Indeed, the whole of {Awayland} is permeated by these kinds of emotional juxtapositions, which perhaps shouldn't come as a surprise – after all, O'Brien was eyeballs-deep in Kurt Vonnegut at the time of writing the record.
“That was Cormac again – he gave me A Man Without A Country for my birthday, which is [Vonnegut's] memoir, and I just kind of fell in love with his sardonic humour and his love of life and his sarcastic wit, so I read Slaughterhouse-Five and some of his essays and stuff, and it was just what I was reading at the time,” he says. “I think whatever I'm reading always makes its way into the songs, and it helps me to find that humour as well, which I think I did. Mainly I think Earthly Pleasure is probably the one song that's almost directly influenced by Slaughterhouse-Five; I was almost imagining Billy Pilgrim, the character, when I was writing that song. It kind of freed me up a little bit.
“Also I was reading poetry – I remember being into a lot of Patrick Kavanagh stuff at the time; he's a famous Irish poet. He kind of hits the nail on the head a lot; he has a beautiful way with words. I was reading lots of stuff – American poetry from the '50s, like Frank O'Hara and John Ashbery and all that weird kind of post-beatnik kind of stuff, when everyone was playing with words and… I don't know. I was getting a lot of influence from that kind of stuff.”
Far from being taken aback when his audiences joyfully shuck and jive to his songs' upbeat aesthetics instead of recoiling at the crushing weight of many lyrics, O'Brien – perhaps unsurprisingly – embraces the incongruity.
“I kind of revel in that,” he explains. “I think that's something that we do quite well as a group. I've always been depressed by shit music that doesn't draw attention to the darkness in life – that depresses me. I think music… like, the blues is something joyful. It's something to share with people, it's kind of a collective feeling, and that's what we aim for in our live shows.”

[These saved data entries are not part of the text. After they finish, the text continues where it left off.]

{"formula": "Ba3GeOS4", "sg": "R3m, No. 160", "xc": "mBEEF", "Ba3GeO5–Ba3GeS5 mixing energy (P-43m endmembers as reference) [meV/atom]": -4.631}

Calculated properties

In experiments on VRh (P4/mmm), the volume is 13.58 Å³/atom (diffraction). With r2SCAN meta-GGA, we obtain for VRh (Cmmm) a volume per atom of 13.4 Å³ per atom.
With r2SCAN meta-GGA, we obtain for SrCuBi (P6₃/mmc) a volume per atom of 27.7 Å³ per atom.
As measured, La3Si2O7Cl3 (P21) has a volume of 16.28 Å³/atom (293 K, diffraction). Calculations on La₃Si₂O₇Cl₃ (P2₁) with r2SCAN meta-GGA yield a volume per atom of 16.4 Å³ per atom.
As measured, B2C18O4F12 (P21/c) has a volume of 11.63 Å³/atom (291 K, diffraction). Calculations on B₂C₁₈O₄F₁₂ (P2₁/c) with r2SCAN meta-GGA yield a volume per atom of 11.8 Å³ per atom.
Calculations on Ni₁₄Pt₂Si₁₆Cl (P1) (spin-unpolarized) with r2SCAN meta-GGA yield a volume per atom of 13.0 Å³ per atom.
With r2SCAN meta-GGA, we obtain for ErNbO4 (C2/c) a volume per atom of 12.0 Å³ per atom.
Calculations on V₂BN (Cmcm) with r2SCAN meta-GGA yield a volume per atom of 8.8 Å³ per atom.
With r2SCAN meta-GGA, we obtain for Y₁₆Zr₁₅TiO₅₆ (R-3m) a volume per atom of 13.0 Å³ per atom.
With r2SCAN meta-GGA, we obtain for Ti₂ZnSi₄ (Cmcm) a volume per atom of 14.1 Å³ per atom.
Calculations on Cd8Ga8BiP7S8 (P1) with r2SCANh yield a volume per atom of 23.1 Å³ per atom.
Calculations on PtSi₂ (Fm-3m) with r2SCAN meta-GGA yield a volume per atom of 16.0 Å³ per atom.
With r2SCAN meta-GGA, we obtain for CaSb₂Te₄ (R-3m) a volume per atom of 34.1 Å³ per atom.
Calculations on V₅C₂ (P-1) with OFR2 yield a volume per atom of 11.2 Å³ per atom.
Calculations on CaZnSi (P-6m2) with r2SCAN meta-GGA yield a volume per atom of 21.4 Å³ per atom.
With r2SCAN meta-GGA, we obtain for T2-Nb₅SiB₂ a volume per atom of 14.2 Å³ per atom.
Calculations on ScNi₃Si₂ (Pmmn) with r2SCAN meta-GGA yield a volume per atom of 13.0 Å³ per atom.
With r2SCAN meta-GGA, we obtain for ErTiO₃Br (C2/m) a volume per atom of 15.4 Å³ per atom.
Measurements on Fe5Si3 (P63/mcm) find a volume of 11.58 Å³/atom (diffraction). Calculations on Fe5Si3 (P63/mcm) with r2SCAN meta-GGA yield a volume per atom of 11.4 Å³ per atom.
With r2SCAN meta-GGA, we obtain for NdZrIr (Pnma) a volume per atom of 23.5 Å³ per atom.
With r2SCAN meta-GGA, we obtain for Ni₂ZnB (C2/m) a volume per atom of 9.9 Å³ per atom.
Experimentally, WSb2O6 (P-1) has a volume of 14.04 Å³/atom (295 K, diffraction). With r2SCAN+rVV10, we obtain for WSb₂O₆ (C2/m) a volume per atom of 13.9 Å³ per atom.
With r2SCAN meta-GGA, we obtain for IrZn₄ (I4/m) a volume per atom of 13.8 Å³ per atom.
With r2SCANh, we obtain for Ga₁₆Ge₈SeS₇ (I-4) a volume per atom of 22.1 Å³ per atom.
With r2SCAN meta-GGA, we obtain for Zr₆PdPb₂ (P-62m) a volume per atom of 22.6 Å³ per atom.
Calculations on CuSn₁₂Si₁₆As₃ (P1) with r2SCAN meta-GGA yield a volume per atom of 25.3 Å³ per atom.
Calculations on Nb₃AlB₈ (P6/mmm) with r2SCAN meta-GGA yield a volume per atom of 9.1 Å³ per atom.
With r2SCAN+rVV10, we obtain for AgScO₂ (P6₃/mmc) a volume per atom of 13.6 Å³ per atom.
With HSEsol, we obtain for Ag₁₅PbCdIn₁₅Se₁₆S₁₆ (C2) (spin-unpolarized) a volume per atom of 25.7 Å³ per atom.
Experimentally, Sn (Fd-3m) has a volume of 34.19 Å³/atom (diffraction). Calculations on diamond cubic Sn with r2SCAN+rVV10 yield a volume per atom of 34.9 Å³ per atom.
Calculations on SiS (Cmcm) with HSE06 hybrid DFT yield a volume per atom of 25.5 Å³ per atom.
Experimentally, Sr2Ta2O7 (Cmc21) has a volume of 13.84 Å³/atom (diffraction). With r2SCAN+rVV10, we obtain for Sr₂Ta₂O₇ (Cmcm) a volume per atom of 13.9 Å³ per atom.
Calculations on PrZrO₂N (P2₁/c) with r2SCAN meta-GGA yield a volume per atom of 13.9 Å³ per atom.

1. 2H-WSe2 [P63/mmc], -3% uniaxial strain along [0001], other dimensions held: LDA calculated direct gap Eg,dir 1.567 eV [experimental value: WSe2 (P63/mmc): smallest direct gap = 1.69 eV (as the energy of the A exciton, extrapolated to 0 K, by reflectance contrast spectroscopy, on a flake 20 nm thick)]
2. disodium peroxide (NaO) [Cmce, no. 64]: HSE06 calculated direct gap Eg,dir 4.694 eV
3. In3GaN4 [R-3m, no. 166]: r2SCAN calculated direct gap Eg,dir 0.817 eV
4. CuInSiTe4 [I-4, no. 82]: TPSS calculated direct gap Eg,dir 1.057 eV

DFT results

compound  symmetry  case  method  remark  result
Ti2Sn  P63/mmc  -3% biaxial strain in the (0001) plane  PET-OMat-S (machine-learned potential)  -  frequency of the lowest Γ-point optical mode (negative values denote imaginary frequencies) -53.33 cm^-1
orthorhombic Cd₄ZnSe₂Te₃  #44  -  AM05  -  computed E_g (direct) 0.624 eV
tetragonal LuCoIrGe₂  #119  +1.5% biaxial strain in the (001) plane  hybrid DFT (HSE06)  -  atomic volume 16.5 Å³ per atom
monoclinic Pb₄ZnCuO₆  #12  -  SevenNet-l3i5 (machine-learned potential)  doubtful: it relaxed to a cell whose proportions differ from the given one's by over 8%  frequency of the lowest Γ-point optical mode (negative values denote imaginary frequencies) -179.3 cm^-1
rhombohedral ordered Sn₀.₅Ge₂.₅C  #160  -  DFT (PBEsol)  without LO-TO splitting  top zone-centre optical mode 874 cm^-1
rhombohedral Pb₂Se₃  #166  -  SCAN  -  computed band gap E_g 0.00 eV
orthorhombic BaPtO₃ (barium platinate)  #63  on the lattice of SrPtO3  DD-RSH-CAM  -  computed band gap E_g 3.21 eV
Ti6GeSi  P-6m2  -  r²SCAN+SOC  -  average DOS within approximately ±0.2 eV of the Fermi level 0.829 states/eV per atom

First-principles data

crystal, symmetry, theory, remark, enthalpy of mixing ΔH_mix from the R3m end members Cu3TaS3Te and Cu3TaSe3Te [meV/atom]
Cu3TaSe2STe, Cm, r2SCAN+D3(BJ), doubtful: it includes the strain energy of another functional's geometry, -0.520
Q: What does r2SCAN+rVV10 give for barium tin phosphide (Ba$_4$SnP$_4$) (P4$_2$/nmc)?
A: The mean Bader basin volume (Ba) is 29.6 Å³, the mean Bader basin volume (Sn) is 19.6 Å³ and the mean Bader basin volume (P) is 39.3 Å³.

Q: What does r²SCAN give for BaNiSi2 (Pmmn)?
A: The mean Bader basin volume (Ba) is 27.9 Å³, the mean Bader basin volume (Ni) is 16.5 Å³ and the mean Bader basin volume (Si) is 19.2 Å³.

First-principles data

formula & symmetry & theory & remark & highest zone-center phonon frequency [cm⁻¹] \\
\hline
Ti₃WAl₄ & #12 & DFT-PBEsol & without LO-TO splitting & 357 \\
KRhSe2 & R3m & DFT-HSE06 & without LO-TO splitting & 248 \\
Zr₄TiCu & #123 & DFT-PBEsol & without LO-TO splitting & 215 \\
NbIrSi & #216 & DFT (LDA) & without LO-TO splitting & 291 \\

* orthorhombic MgGaAlO4 in Imma: PBEsol volume 10.0 Å³ per atom
* RbLiCl2 in Cmcm, S substituting for Cl (4-fold site), 1 in 24: r2SCAN net spin moment of the cell 1 μB, largest spin moment on one atom 0.664 μB
* monoclinic Ba3Sc2Bi4 in C2/m, neutral vacant Ba site (3-fold site), 27-atom cell, chemical potentials of the pure elements: r²SCAN+rVV10 (remark: doubtful: it includes the strain energy of another functional's geometry) formation energy 4.24 eV
* monoclinic Pt4Cu in C2/m, Fe-on-Cu substitution, 1 in every 6 substituted: r2SCAN (remark: doubtful: the average over energy may be far from the value at the Fermi level itself, and can even change the other way) density of states within about 0.4 eV of the Fermi level 1.008 states/eV per atom
* hexagonal V4GaC3 in P63/mmc, B-on-C substitution (site 1 of 2), x_B = 16.7%: TM density of states within about 0.4 eV of the Fermi level 0.414 states/eV per atom
* monoclinic MgPt5Pd2 in C2/m, Ag-on-Pd substitution, 1 in every 8 substituted: r2SCAN lattice constant a 5.541 Å, lattice constant b 5.541 Å, lattice constant c 8.374 Å, mean distance from the doped site to its 12 nearest neighbours 2.808 Å, change in volume per atom 0.441 %
* tetragonal ScCr2Ga4 in I4/mmm, (101) facet, 3.9 Å thick: PBEsol+SOC calculated band gap 0.00 eV
* CaHgI2 in R-3m, (11-20) surface, 11.0 Å film: LDA (remark: doubtful: it includes the strain energy of another functional's geometry) surface energy 0.19 J/m²
* monoclinic Sr4AsPClBr in P2/m: HSE06 elastic Debye temperature 232.9 K
* monoclinic Cs2Ga2As2O in C2/m: PBEsol formation energy -0.86 eV per atom
* M-type GdTaO4 in C2/c, Re substituting for Ta, 1 in 4: PBEsol lattice constant a 6.959 Å, lattice constant b 11.01 Å, lattice constant c 5.052 Å, mean distance from the doped site to its 4 nearest neighbours 1.892 Å, change in volume per atom -0.369 %
* ScHfRhZn in P4mm: r²SCAN+SOC formation energy -0.65 eV per atom
* BaCo2N2, thin (101)-oriented layer, thickness t ≈ 8 Å (ordered-cell indices), Cu substitution at the outermost Co sites: WC density of states within about 0.2 eV of the Fermi level 0.458 states/eV per atom, spin polarisation near the Fermi level -23.66 %, largest spin moment on one atom 0.749 μB
* tetragonal HoAu2 in I4/mmm: PET-OMat-S (machine-learned potential) volume 20.9 Å³ per atom [experiment: volume 20.15 Å³/atom (diffraction)]
* tetragonal Pt3Cu4 in I4/mmm, (100) facet, 6.8 Å thick: r²SCAN+SOC calculated band gap 0.00 eV
* orthorhombic Zr3Co3Zn2Hg in Amm2: MACE-MPA-0 (machine-learned potential) bulk modulus 127 GPa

It's a noble aim, and one they'll hopefully achieve with ease when they arrive here later this month. With a couple of days of downtime in Byron Bay before the festival, the band will have time to work through the haze of jet lag and other associated discomforts of long-haul travel (which O'Brien is prepared to tackle with “sweatpants, a good book, maybe a bit of alcohol … and the sleeping pill thing”), but nonetheless the bar for the full five-piece's debut at Splendour has certainly been set high of late, with O'Brien positively buzzing about the standard at which Villagers presently do their thing.
“I think at the moment we're the best band we've ever been,” he asserts. “The last headline show we did a few days ago was probably my favourite maybe ever.
“I think we played the best we've played ever, in terms of, like, every song was a new reading of the song, and it felt like we were breathing new life into the music. The venue was one of the most beautiful venues we've played, and the audience was spectacular, so all in all it was a good a night.”
It's an experience that O'Brien is hoping to replicate when they finally grace the Splendour stage. “I want to just bring that and enjoy the festival,” he says. “We've never been to that part, Byron – we've only been to Sydney and Melbourne before, so it's going to be a trip.”